### ASSIGNED TASK
In the quadtree implementation text, which attributes does the `__init__` method of the `Quadtree` class set to `None`? List all of them.

### DOCUMENT TEXT
[Start of section]

To create the two-dimensional space with the correct dimensions, Robbie decides to use the bounding box technique, which is a rectangular box that encloses all the points. He implements the function compute_bounding_box that calculates the bounding box from a list of points.


    def compute_bounding_box(points: list) -> Rectangle:
        min_x = min(p.x for p in points)
        max_x = max(p.x for p in points)
        min_y = min(p.y for p in points)
        max_y = max(p.y for p in points)
        return Rectangle(min_x, min_y, max_x - min_x, max_y - min_y)

    boundary = compute_bounding_box(points)
    boundary

Output:

    
    Rectangle(-916.693, -1016.22, 1939.953, 1897.181)

Quadtree Implementation

Robbie starts implementing the Quadtree structure, he defines the Quadtree class with the boundary and capacity attributes.


    import numpy as np

    class Quadtree:
        def __init__(self, boundary: Rectangle, capacity):
            self.boundary = boundary
            self._capacity = capacity
            self.points = np.empty((capacity, 2), dtype=np.int32)
            self._metadata = np.empty(capacity, dtype=object)
            self._point_count = 0
            self._divided = False

            self._north_east = None
            self._north_west = None
            self._south_east = None
            self._south_west = None

        def subdivide(self):
            x = self.boundary.x
            y = self.boundary.y
            w = self.boundary.width
            h = self.boundary.height

            half_width = w // 2
            half_height = h // 2

            # Create four children that divide the current region
            nw = Rectangle(x, y, half_width, half_height)
            self._north_west = Quadtree(nw, self._capacity)

            ne = Rectangle(x + half_width, y - half_height, half_width, half_height)
            self._north_east = Quadtree(ne, self._capacity)

            sw = Rectangle(x, y + half_height, half_width, half_height)
            self._south_west = Quadtree(sw, self._capacity)

            se = Rectangle(x + half_width, y + half_height, half_width, half_height)
            self._south_east = Quadtree(se, self._capacity)

            # Mark the current region as divided
            self._divided = True

        def insert(self, point: Point):
            if not self.boundary.contains(point):
                return False # Point is not in the boundary

            # If there is space in the current region
            if self._point_count < self._capacity: #
                self.points[self._point_count] = (point.x, point.y)

[End of section]

### LISTED RECORDS
[Start of section]

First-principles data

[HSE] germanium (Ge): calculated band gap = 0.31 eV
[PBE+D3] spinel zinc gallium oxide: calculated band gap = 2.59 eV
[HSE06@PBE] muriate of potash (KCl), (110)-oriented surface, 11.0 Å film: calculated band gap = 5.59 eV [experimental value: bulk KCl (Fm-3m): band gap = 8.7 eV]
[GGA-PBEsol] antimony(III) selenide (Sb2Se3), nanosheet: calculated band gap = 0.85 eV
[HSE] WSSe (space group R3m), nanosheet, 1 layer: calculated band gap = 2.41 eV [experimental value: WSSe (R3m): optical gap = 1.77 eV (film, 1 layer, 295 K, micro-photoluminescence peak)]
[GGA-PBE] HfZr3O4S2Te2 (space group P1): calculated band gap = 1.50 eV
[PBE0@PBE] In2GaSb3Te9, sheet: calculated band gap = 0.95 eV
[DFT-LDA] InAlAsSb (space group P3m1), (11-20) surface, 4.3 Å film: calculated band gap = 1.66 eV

[End of section]

### RESULT FOR THIS EXERCISE
- `self._north_east`
- `self._north_west`
- `self._south_east`
- `self._south_west`